The Marmalade Jelly Bomb is the last of the 4 recently released jelly bombs that I have yet to review. At first I really wasn’t sold on the idea behind the jelly bomb however after trying and enjoying The Big Sleep, Green Coconut and Dark Arts jelly bombs I was eager to try out Marmalade. When the information on these 4 jelly bombs leaked online, I admit that out of the 4 of them I was most excited to try Marmalade as I am a sucker for anything citrus.
Including a long list of brightening, uplifting and awakening ingredients – Brazilian orange, grapefruit and orange flower absolute to name just a few, I was so sure that sharing a bath with the Marmalade jelly bomb was going to be an amazing experience.
When my postman delivered my parcel containing the Marmalade jelly bomb I opened it up and was instantly greeted with a very bitter and sharp citrus scent, it wasn’t what I was expecting at all. The grapefruit in the Marmalade jelly bomb was completely different from what I had grown to love throughout the use of the Frozen bath bomb. The Marmalade jelly bomb’s scent is very intense, so much so that I was hoping that the scent dampened down somewhat once put into the bath water.

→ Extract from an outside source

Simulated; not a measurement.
{"formula": "SiO2", "space_group": "P6_3/mmc", "property": "phonon spectrum", "method": {"name": "harmonic phonons by finite displacements in r²SCAN", "program": "Our DFT code for the forces and phonopy 4.13 for the interpolation, with our own scripts for the force constants and sums", "known_error": "In our tests of r²SCAN, 11 of 136 crystals with a measured structure had an imaginary mode, and in 7 crystals whose lowest mode was at 20i to 73i cm⁻¹, VASP's lay within 9 cm⁻¹ of it."}, "notes": ["The force constants are from frozen waves at 4 distinct wavevectors, on a superlattice that is at least 10 Å across.", "The LO–TO splitting is from Born charges and ε∞ found by perturbation theory in our DFT code with r²SCAN.", "The optical frequencies at Γ are without the shift of the longitudinal modes.", "The zone's boundary is listed only where a wave doubles the cell.", "The dispersion's lines are in the reciprocal axes of the conventional cell, and run from Γ up to the wave that doubles the primitive cell. A point with * is interpolated, which is least sure for the lowest branches, and can make a real mode imaginary. At ζ = 0 the longitudinal modes have their shift for that direction.", "A negative frequency is an imaginary one.", "The remaining notes are on the crystal's structure and ground state.", "The gap in r²SCAN is typically 20 to 30% too narrow, by our tests."], "caution": "Some of these results are doubtful; see the notes after them.", "values": {"has_imaginary_modes": true, "most_imaginary_frequency_cm-1": -87, "most_imaginary_at": "Γ", "highest_frequency_cm-1": 1292, "optical_frequencies_at_gamma_cm-1": [-87, -86, -86, -86, -40, -40, 286, 286, 293, 293, 343, 369, 369, 411, 411, 431, 433, 433, 452, 702, 761, 761, 762, 765, 765, 1136, 1136, 1138, 1138, 1138, 1215, 1259, 1265], "highest_longitudinal_frequency_at_gamma_cm-1": 1292, "frequencies_at_zone_boundary_cm-1": {"A": [-87, -87, -47, -47, -47, -47, 156, 156, 156, 156, 217, 217, 355, 355, 355, 355, 422, 422, 422, 422, 498, 498, 730, 730, 763, 763, 763, 763, 1137, 1137, 1137, 1137, 1233, 1233, 1283, 1283], "M": [-86, -57, -38, 137, 145, 209, 217, 259, 267, 288, 291, 312, 322, 335, 341, 341, 346, 367, 411, 415, 487, 565, 601, 675, 764, 772, 772, 789, 1136, 1137, 1137, 1138, 1253, 1267, 1270, 1278], "L": [-60, -60, -25, -25, 150, 150, 285, 285, 287, 287, 295, 295, 312, 312, 343, 343, 380, 380, 391, 391, 512, 512, 663, 663, 768, 768, 769, 769, 1137, 1137, 1137, 1137, 1265, 1265, 1271, 1271]}, "dispersion_cm-1": {"(ζ, 0, 0)": {"ζ = 0": [-87, -86, -86, -86, -40, -40, 0, 0, 0, 286, 286, 293, 293, 343, 369, 369, 411, 411, 431, 433, 452, 514, 702, 761, 761, 762, 765, 765, 1136, 1136, 1138, 1138, 1215, 1259, 1265, 1292], "ζ = 1/4*": [-86, -61, -47, 53, 83, 151, 152, 191, 200, 259, 266, 287, 292, 358, 360, 370, 388, 396, 419, 424, 499, 499, 639, 727, 762, 765, 768, 797, 1136, 1136, 1138, 1140, 1233, 1262, 1267, 1285], "ζ = 1/2": [-86, -57, -38, 137, 145, 209, 217, 259, 267, 288, 291, 312, 322, 335, 341, 341, 346, 367, 411, 415, 487, 565, 601, 675, 764, 772, 772, 789, 1136, 1137, 1137, 1138, 1253, 1267, 1270, 1278]}, "(ζ, ζ, 0)": {"ζ = 0": [-87, -86, -86, -86, -40, -40, 0, 0, 0, 286, 286, 293, 293, 343, 369, 369, 411, 411, 431, 433, 452, 514, 702, 761, 761, 762, 765, 765, 1136, 1136, 1138, 1138, 1215, 1259, 1265, 1292], "ζ = 1/3*": [-80, 171, 171, 177, 177, 214, 221, 221, 229, 229, 241, 282, 345, 353, 364, 366, 366, 378, 378, 438, 519, 519, 606, 606, 770, 770, 789, 813, 1136, 1136, 1141, 1149, 1259, 1259, 1267, 1267], "ζ = 1/2": [-86, -57, -38, 137, 145, 209, 217, 259, 267, 288, 291, 312, 322, 335, 341, 341, 346, 367, 411, 415, 487, 565, 601, 675, 764, 772, 772, 789, 1136, 1137, 1137, 1138, 1253, 1267, 1270, 1278]}, "(0, 0, ζ)": {"ζ = 0": [-87, -86, -86, -86, -40, -40, 0, 0, 0, 286, 286, 293, 293, 343, 369, 369, 411, 411, 433, 433, 452, 513, 702, 761, 761, 762, 765, 765, 1136, 1136, 1138, 1138, 1215, 1259, 1265, 1292], "ζ = 1/4*": [-87, -87, -62, -62, -42, -42, 66, 66, 113, 230, 230, 302, 330, 330, 366, 366, 414, 414, 430, 430, 473, 510, 709, 752, 761, 761, 765, 765, 1137, 1137, 1138, 1138, 1220, 1248, 1274, 1290], "ζ = 1/2": [-87, -87, -47, -47, -47, -47, 156, 156, 156, 156, 217, 217, 355, 355, 355, 355, 422, 422, 422, 422, 498, 498, 730, 730, 763, 763, 763, 763, 1137, 1137, 1137, 1137, 1233, 1233, 1283, 1283]}}, "density_of_states": {"bin_width_cm-1": 100, "percent_of_modes": [5, 9, 12, 18, 8, 4, 4, 12, 0, 0, 0, 11, 11], "percent_imaginary": 5.4}, "mean_frequency_cm-1": null, "zero_point_energy_meV_per_atom": null, "vibrational_entropy_J_per_K_mol_atoms": null, "isochoric_heat_capacity_J_per_K_mol_atoms": null}, "measured": ["Measured on SiO2 (rutile (stishovite), P42/mnm): highest zone-centre phonon 967 cm⁻¹ (Raman scattering)."], "structure": {"cell": {"a": 5.234, "c": 8.541}, "sites": [["Si", "4f", "1/3", "2/3", 0.0624], ["O", "2c", "1/3", "2/3", 0.25], ["O", "6g", 0.5, 0, 0]], "relaxed_in": "r²SCAN", "starting_structure": "a calculated one from the Materials Project"}, "ground_state": {"method": "r²SCAN", "program": "our DFT code", "energy_above_hull_meV_per_atom": 24, "magnetic_order": "none"}, "notes_on_the_results": {"notes": ["There are imaginary modes at 4 of the 4 wavevectors that were calculated. The lowest calculated mode is 87i cm⁻¹ at Γ. It has 100% of its kinetic energy on O, and moves the atoms mostly perpendicular to c. O moves furthest. So the crystal would distort at 0 K, unless zero-point motion prevents it. Heat can make such a structure stable, which harmonic phonons can't show.", "The sums over the modes don't count as values, since they need every mode to be real. With every imaginary mode, which is 5.4% of all, taken as a real one of the same size, the sums over the zone give a mean frequency of 556 cm⁻¹, a zero-point energy of 103.4 meV per atom, and at 298 K an entropy of 16.4 and a heat capacity of 15.1 J/(K·mol of atoms). The lowest gap in the spectrum runs from 438 to 452 cm⁻¹.", "The remaining notes are on the crystal's structure and ground state.", "The crystal lies 24 meV per atom above another structure of this formula, a measured one (COD 9005017) in space group P3_221."]}, "run_times": {"this_property": ["Our DFT code, r²SCAN single point (12 atoms, 144 k-points): 8 s on 4 vCPUs (AMD EPYC).", "Our DFT code, r²SCAN single point, 23 runs: from 6 s (12 atoms, 144 k-points) to 14 s (24 atoms, 72 k-points) on 16 vCPUs (AMD EPYC), summing to 4.0 min.", "Our DFT code, r²SCAN DFPT permittivity and Born charges with their ground state (12 atoms, 75 k-points, further k-points of its own for the field's response): 8 s on 16 vCPUs (AMD EPYC).", "phonopy, phonon spectrum and thermal properties from given force constants (12 atoms): 3 s on 4 vCPUs (AMD EPYC).", "phonopy, phonon density of states from given force constants (12 atoms): 2 s on 4 vCPUs (AMD EPYC).", "phonopy, phonon dispersion from given force constants (12 atoms): 2 s on 4 vCPUs (AMD EPYC).", "Together these used 67 vCPU-minutes."]}}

Unlike the other 3 jelly bombs Marmalade has an extra hidden treat, inside is several chunks of orange slice reminiscent of the, The Sicilian bath bomb. As Marmalade comes into contact with your bath water it begins to ferociously hiss, sending a thin layer of small orange bubbles with a jelly like foam consistency across the waters surface. It was at this point that I realised the scent of Marmalade wasn’t going to dampen down, instead of the bath water diluting the jelly bombs scent it in fact strengthened it. It was at this point that I realised I’d finally come across a citrus based Lush product that I didn’t like.

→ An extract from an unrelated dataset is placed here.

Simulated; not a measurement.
{"formula": "SrAl2O4", "space_group": "P6_3", "property": "point defect", "of": {"defect": "Cr on Al's site", "site_is_one_of": [["Al", "6c", 0.016, 0.3391, 0.3122], ["Al", "6c", 0.0201, 0.3364, 0.7045]]}, "method": {"name": "HSE06 supercell at one k-point, with the atoms held where r²SCAN left them after a search in PBEsol, and corrected for its size", "program": "VASP 6.6.1, with our DFT code for the band gap and the permittivities, and pydefect 0.10.1 for the correction", "known_error": "Twelve levels of V to Ni in five semiconductors, none an oxide or halide, lay 0.2 eV too near the valence band on average and up to 0.75."}, "notes": ["Charges from +3 to −3 were calculated, in a supercell of 126 atoms whose images lie 12.2 Å apart. There, at one mean-value k-point, away from Γ, VASP relaxed 46 defect structures with PBEsol, and then, with r²SCAN, the best at each charge that the defect held. A relaxation stops, often at its first step in the second functional, once it is predicted to gain under 4 meV more in the first or 8 meV in the second, and that gain is counted. One that runs out of steps may have up to 50 meV left. The size correction (after Kumagai and Oba) uses a static permittivity of 10.0 to 10.1 by axis.", "Only the nearest neighbours are listed, so longer bonds may be left out.", "The remaining notes are on the crystal's structure and ground state.", "A real form can lie above another if it is made at high pressure or temperature. DFT can also misrank two forms, as r²SCAN puts rutile above anatase, and hcp Co above bcc.", "The gap in r²SCAN is typically 20 to 30% too narrow, by our tests."], "caution": "Some of these results are doubtful; see the notes after them.", "values": {"host_band_gap_eV": 5.83, "stable_charges": [2, 1, 0, -1, -2], "transition_levels": [{"charges": "+2/+1", "above_valence_band_eV": 0.98, "below_conduction_band_eV": 4.85}, {"charges": "+1/0", "above_valence_band_eV": 3.2, "below_conduction_band_eV": 2.63}, {"charges": "0/-1", "above_valence_band_eV": 4.7, "below_conduction_band_eV": 1.13}, {"charges": "-1/-2", "above_valence_band_eV": 5.57, "below_conduction_band_eV": 0.26}]}, "structure": {"cell": {"a": 8.905, "c": 8.401}, "sites": [["Sr", "2a", 0, 0, 0], ["Sr", "2b", "1/3", "2/3", 0.0163], ["Sr", "2b", "1/3", "2/3", 0.478], ["Al", "6c", 0.016, 0.3391, 0.3122], ["Al", "6c", 0.0201, 0.3364, 0.7045], ["O", "6c", 0.0935, 0.5514, 0.2397], ["O", "6c", 0.0948, 0.3677, 0.5079], ["O", "6c", 0.1113, 0.231, 0.2202], ["O", "6c", 0.2081, 0.418, 0.8214]], "relaxed_in": "r²SCAN", "starting_structure": "a calculated one from the Materials Project"}, "ground_state": {"method": "r²SCAN", "program": "our DFT code", "energy_above_hull_meV_per_atom": 7, "magnetic_order": "none"}, "notes_on_the_results": {"notes": ["VASP then ran HSE06 on six of the defect's structures and on the perfect cell, with the atoms held. Those are the states that were stable in r²SCAN or might become so, with any other spin that lay lowest in PBEsol but that neither of the two could hold, and the hybrid hasn't tested any other charge. The valence-band top is the perfect cell's highest level, moved by r²SCAN's step from its k-point to the true top, and the gap of 5.8 eV is HSE06's by our DFT code.", "As the Fermi level rises through the gap, the defect's charge goes from +2 to +1, then 0, then −1, then −2. (+2/+1) lies 0.98 eV above the valence-band top and 4.85 eV below the conduction-band bottom. (+1/0) lies 3.20 eV above the valence-band top and 2.63 eV below the conduction-band bottom. (0/−1) lies 4.70 eV above the valence-band top and 1.13 eV below the conduction-band bottom. (−1/−2) lies 5.57 eV above the valence-band top and 0.26 eV below the conduction-band bottom.", "Counting from the valence-band top, the study from r²SCAN's energies, in the same gap, has (+3/+2) at 0.38 eV; (+2/+1) at 1.46 eV; (+1/0) at 3.54 eV; (0/−1) at 4.84 eV; (−1/−2) at 5.54 eV.", "At a charge of +2, with one unpaired electron and 95% of the atoms' spin on one Cr, it has 4 O at 1.70 Å, where Al had 4 O at 1.76 Å. At a charge of +1, with two unpaired electrons and 96% of the atoms' spin on one Cr, it has 4 O at 1.76 Å, where Al had 4 O at 1.76 Å. At a charge of 0, with three unpaired electrons and 96% of the atoms' spin on one Cr, it has 4 O at 1.84 to 1.90 Å, where Al had 4 O at 1.76 Å. At a charge of −1, with four unpaired electrons and 96% of the atoms' spin on one Cr, it has 4 O at 1.93 to 2.14 Å, where Al had 4 O at 1.76 Å, and lies 0.3 Å off the site. At a charge of −2, with five unpaired electrons and 93% of the atoms' spin on one Cr, it has 4 O at 2.01 to 2.18 Å, where Al had 4 O at 1.76 Å, and lies 0.5 Å off the site, and one O atom has moved 0.7 Å off its site.", "At a charge of +3, HSE06 leaves a force of 1.0 eV/Å, net of any in the perfect cell, on an atom of a localised state that misses being stable by 0.22 eV, so that state might gain up to some tenths of an eV by relaxing.", "At a charge of +1 and −1 at least one starting structure didn't settle, or rearranged the whole cell, and is left out. It didn't settle on every site, so a lower one may have been missed. Where Cr has a partly filled d or f shell, its levels are less sure, since its structures and spins come from semilocal functionals, and a hybrid too can misplace such a shell. That near the conduction-band bottom, and at so high a charge, (−1/−2) may not lie in the gap at all, given the error of the correction for the cell's size.", "HSE06 often makes so wide a gap too narrow, by a few tenths of an eV or, in the widest, by over 2 eV, so levels may lie further from one edge or both than is given, and one just inside the true gap may be missed.", "The remaining notes are on the crystal's structure and ground state.", "The crystal lies 7 meV per atom above another structure of this formula, a measured one (COD 2002284) in space group P2_1."]}, "run_times": {"this_property": ["Our DFT code, r²SCAN single point (42 atoms, 3×3×3 k-mesh): 24 s on 4 vCPUs (AMD EPYC).", "Our DFT code, HSE06 single point (42 atoms, 3×3×3 k-mesh): 2.6 min on 16 vCPUs (AMD EPYC).", "Our DFT code, r²SCAN single point with band energies (42 atoms, 4×4×4 k-mesh, bands at 4 k-points): 15 s on 16 vCPUs (AMD EPYC).", "Our DFT code, r²SCAN DFPT Γ-point phonons, permittivity and Born charges with their ground state (42 atoms, 3×3×3 k-mesh, further k-points of its own for the field's response): 3.4 min on 16 vCPUs (AMD EPYC).", "pydefect, finite-size charge corrections, 46 runs: 2 to 5 s each on 4 vCPUs, summing to 1.9 min.", "Its runs, timed or not, include those on the perfect crystal, and the semilocal search for the defect's structures."]}}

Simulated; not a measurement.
{"formula": "La4SbSe3", "space_group": "Cmmm", "property": "relaxed structure and formation energy", "method": {"name": "r²SCAN+rVV10", "program": "dft"}, "notes": ["The values with spin–orbit coupling rest on a further run, with no atom moved. All the others leave it out.", "The hull is built from a list of measured and predicted phases of these elements, in the same method. Most of those were relaxed by a learned potential and then loosely by DFT, which in a few left the potential's cell as it was.", "The states at the Fermi level are averaged over about 0.1 eV.", "A label such as La1 counts that element's sites, in the structure's order.", "The formation energy is relative to double hcp La, rhombohedral Sb and trigonal Se."], "values": {"formation_energy_eV_per_atom": -2.08, "energy_above_hull_meV_per_atom": 9, "cohesive_energy_eV_per_atom": 5.56, "band_gap_eV": 0.0, "states_at_fermi_level_per_eV_per_atom": 0.49, "unenhanced_sommerfeld_coefficient_mJ_per_K2_per_mol_of_atoms": 1.14, "density_g_per_cm3": 6.37, "volume_Å3_per_atom": 29.78, "magnetic_order": "none", "formation_energy_with_spin_orbit_eV_per_atom": -2.081, "band_gap_with_spin_orbit_eV": 0.0, "states_at_fermi_level_with_spin_orbit_per_eV_per_atom": 0.49, "dimensions_of_bonding": 3, "is_polar": false, "nearest_neighbours_Å": {"La–Se": 3.04, "La–Sb": 3.16}, "neighbours": {"La1": "4 Se (2 at 3.04 and 2 at 3.10 Å) and 2 Sb at 3.16 Å [LaSe₄, with angles of 91, 92 and 177°]", "La2": "5 Se (1 at 3.04 and 4 at 3.10 Å) and 1 Sb at 3.16 Å", "Sb": "6 La at 3.16 Å [octahedron]", "Se1": "6 La at 3.04 Å", "Se2": "6 La at 3.10 Å"}, "lowest_mixture_of_other_formulas": [{"formula": "LaSe", "space_group": "Fm-3m", "share_of_atoms": 0.625, "formation_energy_eV_per_atom": -2.274, "structure_is_from": "the Materials Project"}, {"formula": "La3Sb2Se", "space_group": "Fddd", "share_of_atoms": 0.375, "formation_energy_eV_per_atom": -1.783, "structure_is_from": "Alexandria"}], "energy_above_that_mixture_meV_per_atom": 9}, "structure": {"cell": {"a": 8.754, "b": 12.401, "c": 4.389}, "sites": [["La", "4g", 0.24, 0, 0], ["La", "4j", 0, 0.2452, 0.5], ["Sb", "2c", 0.5, 0, 0.5], ["Se", "2d", 0, 0, 0.5], ["Se", "4e", 0.25, 0.25, 0]], "relaxed_in": "r²SCAN+rVV10", "before_relaxation": {"source": "a guess, made by putting other elements into a known structure and scaling its cell", "space_group": "Cmmm", "cell": {"a": 8.825, "b": 12.404, "c": 4.36}, "sites": [["La", "4g", 0.2665, 0, 0], ["La", "4j", 0, 0.2597, 0.5], ["Sb", "2c", 0.5, 0, 0.5], ["Se", "2d", 0, 0, 0.5], ["Se", "4e", 0.25, 0.25, 0]]}}, "notes_on_the_results": {"notes": ["DFT reaches this structure both by itself and after a learned potential has taken the relaxation's first steps. No distortion of lower symmetry was looked for, except any that an order of spins or orbitals brings, so the crystal may be unstable against one.", "Through its 4 Se, La1 shares edges with 5 La, and corners with 10 La (La–Se–La 92 to 180°). Through its 5 Se, La2 shares edges with 8 La, and corners with 9 La (La–Se–La 92 to 180°). That count leaves out Sb.", "Another structure of this formula, one from Alexandria in space group I4/mmm, lies 6 meV per atom above the crystal.", "No lower state came from starting with parallel spins."], "on_the_method": {"known_error": "On compounds with a large volume per atom in our tests, it missed measured formation enthalpies by 0.06 eV per atom and volumes by 1.7% on average. Its competing phases and elements may have used any of our builds. Put on one zero, their energies agreed within 0.13 meV per atom in nine of ten, but about one magnetic run in fifty ended in another state."}}, "run_times": {"relaxation_and_ground_state": ["The learned potential PET-MAD, first guess at the structure, which DFT may not use (8 atoms): 15 s on 4 vCPUs (AMD EPYC).", "r²SCAN+rVV10 single point, 5 runs (8 atoms): from 14 s (128 k-points, light settings) to 28 s (128 k-points, spin-polarised, light settings) on 4 vCPUs, summing to 93 s.", "r²SCAN+rVV10 single point (8 atoms, 384 k-points): 12 s on 16 vCPUs (Intel Xeon).", "r²SCAN+rVV10 relaxation, 2 runs (8 atoms, 4 steps): 10 s (144 k-points) and 26 s (384 k-points) on 16 vCPUs (AMD EPYC).", "r²SCAN+rVV10 relaxation (8 atoms, 54 k-points, 5 steps): 25 s on 4 vCPUs (Intel Xeon).", "r²SCAN+rVV10 single point with band energies (8 atoms, 224 k-points, bands at 166 k-points): 13 s on 16 vCPUs (Intel Xeon).", "r²SCAN+rVV10 single point with density of states (8 atoms, 105 k-points, 840-point k-mesh for the density of states): 13 s on 16 vCPUs (Intel Xeon).", "r²SCAN+rVV10+SOC single point with density of states (8 atoms, 105 k-points, 840-point k-mesh for the density of states): 42 s on 16 vCPUs (Intel Xeon).", "Together these used 40 vCPU-minutes."]}}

I called my husbands name, I have very unstable joints so need assistance when getting in and out of the bath, I didn’t want to stay in the bath or the bathroom for another second. With the jelly bombs I advise being in the bath when you use them, this is because as the jelly forms it can make the bath quite slippery. I find that the slippery surface does however disappear as the jelly slowly dissolves into water. I got out and because I hadn’t given the jelly a chance to dissolve the bath tub needed a good hose down.
Even though I was only in the water with the Marmalade jelly bomb for a few minutes I did notice how soft and hydrated my legs felt once out. If you can stomach this jelly bombs scent then I’d definitely recommend it if you have dry skin, the effect the seaweed based sodium alginate ingredient within the new jelly bombs has on your skin is like nothing I have experienced while using Lush before. Each of the jelly bombs have left my skin in the perfect condition. Soft, hydrated and bright.

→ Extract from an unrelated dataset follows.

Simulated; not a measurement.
{"formula": "Cs2NaGdP2", "space_group": "Ibam", "property": "refractive index and optical absorption", "method": {"name": "r²SCAN+rVV10 by independent particles, moved to HSE06's gap, without excitons, local fields, phonons or spin–orbit coupling", "program": "dft", "known_error": "We have no test on magnets, and in our tests on 54 other crystals with direct gaps over 1.2 eV, it missed the refractive index measured below the gap by 3% on average."}, "notes": ["In a magnet one shift for all transitions is crude, and those within an ion's own shell, which colour many such crystals, are missing. r²SCAN+rVV10 misplaces the f levels of Gd, so the transitions from or to them are unreliable.", "The onsets share the error of HSE06's gap. In our tests on 150 semiconductors to which it gave 1 to 4 eV, HSE06 missed the measured gap by 0.3 eV on average, and was up to about 1 eV too narrow in ionic ones.", "Coordinates of k are in the reciprocal axes of the conventional cell.", "The remaining notes are on the crystal's structure and ground state.", "The gap in r²SCAN+rVV10 is typically 20 to 30% too narrow, by our tests.", "r²SCAN+rVV10 can choose the wrong magnetic order, or give one to a crystal that really has none."], "caution": "Some of these results are doubtful; see the notes after them.", "structure": {"cell": {"a": 7.077, "b": 15.966, "c": 7.101}, "sites": [["Cs", "8j", 0.2053, 0.1839, 0], ["Na", "4a", 0, 0, 0.25], ["Gd", "4b", 0.5, 0, 0.25], ["P", "8j", 0.2237, 0.4107, 0]], "relaxed_in": "r²SCAN+rVV10", "starting_structure": "a calculated one, made by putting other elements into a structure from the Materials Project or the Crystallography Open Database and relaxing it with the learned potential PET-OMat"}, "values": {"refractive_index_at_long_wavelengths": 2.42, "electronic_permittivity": 5.85, "refractive_index_at_589_nm": 2.81, "refractive_index_at_589_nm_by_polarisation": {"along a": 2.65, "along b": 2.7, "along c": 3.07}, "birefringence_at_long_wavelengths": 0.171, "birefringence_at_589_nm": 0.417, "abbe_number": null, "onset_of_direct_absorption_at_1_per_μm_eV": 2.2, "onset_above_band_gap_eV": 0.41, "onset_of_direct_absorption_at_10_per_μm_eV": 2.45, "direct_absorption_at_589_nm_per_μm": 0.36, "efficiency_of_an_ideal_solar_cell_0.5_μm_thick_by_direct_absorption_percent": 15.8}, "ground_state": {"method": "r²SCAN+rVV10", "program": "dft", "energy_above_hull_meV_per_atom": 0, "magnetic_order": "ferromagnetic", "kind_of_order_is_decided_in_this_method": false}, "notes_on_the_results": {"notes": ["Every transition is moved up by 0.38 eV, which makes the least direct gap 1.97 eV, as in HSE06. The band gap in HSE06 is 1.79 eV, and without phonons nothing is absorbed between the two.", "The transition across r²SCAN+rVV10's least direct gap, at a point near k = (0.5, 0, 0), is weak: its Kane energy 2|p|²/m is 0.11 eV, as a mean over polarisations (0.00 along a, 0.34 along b and 0.00 along c). The first transition at that point whose mean Kane energy is 1 eV or more lies 0.46 eV higher.", "Some polarisation reaches 1 per μm at 2.16 eV, and at 2.43 eV all of them do, a spread of 0.27 eV. By axis, it is first reached at 2.43 eV along a, 2.30 eV along b and 2.16 eV along c.", "Up to 9 eV, the mean ε₂, smoothed by 0.1 eV, has a peak of 9.5 at 4.4 eV.", "Light of 589 nm lies above the direct gap, so the index there is the real part of a complex one, which we haven't tested and which can change fast with the wavelength. The mean index rises by 0.2213 from 656 to 486 nm, for an Abbe number of 8.2, which doesn't count, since the crystal absorbs at or near those wavelengths.", "Sunlight (AM1.5G) offers 19.9 mA/cm² above the band gap of 1.79 eV, of which a film 500 nm thick on a mirror, with no reflection at its front, absorbs 11.6 by direct transitions. With only the radiative loss of a perfect absorber with that gap, a film's efficiency would be 15.8%.", "The remaining notes are on the crystal's structure and ground state.", "The magnetic order is undecided, since the lowest states are too close to rank with confidence.", "The gap depends on the order: in r²SCAN+rVV10 and on the same k-points, another state, with opposed spins and no net moment, has a gap that is 0.16 eV wider."]}, "run_times": {"this_property": ["HSE06 single point with band energies (12 atoms, 16 k-points, bands at 4 k-points, spin-polarised): 56 s on 16 vCPUs (Intel Xeon).", "PBEsol+U single point (12 atoms, 9 k-points, spin-polarised): 16 s on 4 vCPUs (Intel Xeon).", "HSE06 single point (12 atoms, 16 k-points, spin-polarised): 23 s on 16 vCPUs (Intel Xeon).", "r²SCAN+rVV10 single point with independent-particle optics (12 atoms, 128 k-points, 156 bands, k·p interpolation between the k-points, spin-polarised): 1.7 min on 16 vCPUs (Intel Xeon).", "r²SCAN+rVV10 single point with independent-particle optics (12 atoms, 128 k-points, 1 k-point for the optics, 49 empty bands, spin-polarised): 51 s on 16 vCPUs (AMD EPYC).", "Together these used 63 vCPU-minutes."]}}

I personally won’t be using the Marmalade jelly bomb again based just on its scent. Unfortunately it’s just not a scent I enjoy. I get a lot of comments on my Instagram account saying that I ‘big up’ all of the Lush products regardless of how I actually feel about them. This isn’t true at all, I always tell the truth and I guess this post is proof. It’s not often I dislike a Lush product but sadly when it comes down to the Marmalade jelly bomb I’m not keen. It does have good qualities too and I have mentioned them above, scent is however very important to me when it comes down to Lush products so on scent alone I won’t be buying this jelly bomb again.